Making good on his last campaign promise, Texas Congressman Ron Paul won 13 of Minnesota’s 14 delegates this past weekend by way of an unprecedented campaign tactic. Despite former Massachusetts Governor Mitt Romney’s cushy lead in primary wins, Paul insisted last week that his campaign would continue on a guerilla-style effort to elect Paul supporters as Republican delegates at this year’s Republican National Convention.

Paul will now have control over 32 of Minnesota’s 40 delegates at the convention in August, and has effectively won the state. In the non-binding primary voting, Rick Santorum carried the state while Paul finished a distant third.

Moving along as the presumptive Republican nominee, Romney released a new campaign video last week titled “Day One.” The video, released in English and Spanish, depicts factory workers opening warehouse doors, taking measurements and operating backhoes to the sound of trumpets and rattling drums.

The campaign-sponsored clip opens with a question asking, “What would a Mitt Romney presidency be like?” leading to a checklist of priorities that an envisioned President Romney would accomplish on his first day. First, Romney would approve the controversial Keystone Pipeline XL, creating thousands of jobs “that Obama blocked.” The plan references President Barack Obama’s decision in late 2011 to suspend construction of an oil pipeline that would connect tar sands in Canada to refineries in Nebraska, through to oil exporting infrastructures in southern states such as Louisiana and Alabama. On November 6, 2011, more than 10,000 protesters surrounded the White House to protest the pipeline’s construction over fears that it would put a number of environmental habitats in danger along the path of construction.
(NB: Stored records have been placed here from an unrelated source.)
Calculated properties

| Crystal | Symmetry | System | Functional | Remark | Result |
|---|---|---|---|---|---|
| Mg1 Pb3 S4 | #12 | - | DFT-LDA | - | volume 22.8 Å³ per atom |
| Ca1 Mg2 Sb2 | #164 | at 8 GPa | HSE06@PBE | - | calculated smallest direct gap 2.052 eV |
| As2 B1 Ga1 In2 Sb2 | #25 | cell parameters taken from In2GaBSb2P2 | LAK | - | density of states within about 0.2 eV of the Fermi level 0.071 states/eV per atom |
| Cs1 Ni2 O4 Rb3 | #38 | - | r2SCAN50 | - | largest spin moment on one atom 1.686 μB; energy of mixing from Cs2NiO2 and Rb2NiO2 in the I4/mmm structure 8.618 meV/atom |
| F6 Pd1 Sr1 | #225 | under biaxial strain of +1% in the (001) plane | r2SCAN meta-GGA | - | volume 20.3 Å³ per atom |
| HRhS2 | Pmn21 | - | rVV10 | - | volume 16.3 Å³ per atom |
| Ca1 Cd1 Te2 | #123 | - | r2SCAN meta-GGA | - | volume 30.5 Å³ per atom |
| Mg2 S1 Se1 | #115 | - | DD-PBE0 | - | calculated smallest direct gap 4.364 eV |
| Ta2Nb2CN | P-3m1 | on the lattice of Ta2Mo2CN | HSE06 hybrid DFT | - | density of states within about 0.2 eV of the Fermi level 0.289 states/eV per atom |
| RbNaIn2Br4 | P2/m | - | DFT (PBEsol) | - | hole mass (harmonic mean over directions) 1.208 m_e; shear modulus (Hill average) 7.05 GPa; Young's modulus (Hill average) 18.78 GPa; Poisson's ratio (Hill average) 0.331; longitudinal speed of sound in a polycrystal 2.645 km/s |
| Al1 Nb1 O6 Pb2 | #87 | - | HSE06 hybrid DFT | - | calculated band gap 3.65 eV |
| Ag1 Al1 Cu1 Pt1 | #216 | - | DFT (PBEsol) | doubtful: the cell is unstable against strain in DFT | elastic constant C11 157.9 GPa; elastic constant C12 173.7 GPa; elastic constant C44 53.14 GPa |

A gravelly-voiced narrator says that Romney would then introduce tax cuts and reforms to “reward job creators, not punish them,” echoing a familiar line in the campaign about the value of corporations in the economy. President Obama has focused a number of his stump speeches on wealth disparity, calling upon wealthier American citizens to pay more in taxes to heal the country’s economic woes. Romney however, has stated that the wealthiest Americans are “job creators” and that such tactics would limit the effectiveness of trickle-down economics. The video goes on to include “Obamacare” among the measures President Romney would repeal from the previous administration.

President Obama’s campaign released a scathing video this earlier month attacking Romney’s credentials at his former company, Bain Capital. The Obama video also features factory workers whose jobs as steel factory workers were terminated after Bain, then under Romney’s direction, terminated their contracts. The video claims that Romney then attempted to eliminate their health care and retirement benefits.
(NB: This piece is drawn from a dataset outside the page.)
{"compound": "NaMnPO5", "space_group": "P-1", "system": "+1.5% shear strain between [001] and [010]", "method": "PBEsol", "maximum site-projected spin moment [μB]": 2.368, "strain energy per atom [meV per atom]": 0.245, "τ [GPa]": 0.517}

We ran r2SCAN on r2SCAN+rVV10 geometries on a free-standing (101) film of 5 cation layers cut from tetragonal (P42/nmc) HfO2 (indexed on a 3.6 × 3.6 × 5.2 Å cell, with 6 H2O taken up on each face per 45 Å² cell) (remark: not checked against measurements; some molecules are loosely bound and turn easily; sensitive to the arrangement of H) and found that its absolute vacuum-level difference between the two surfaces is 0.01 eV.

“We view Romney as a job destroyer,” one of the former steel workers says, with tears visibly welling in his eyes.

Fellow Democrat and mayor of Newark, New Jersey Cory Booker recently slammed the campaign advertisement, saying that both sides “need to stop it.”

During his 2008 election, Obama frequently called for an end to a tradition of negative ad campaigning. At a July 8, 2008 rally in North Carolina, Obama told a crowd of supporters, “this is a different campaign… we’re not going to go around doing negative ads.”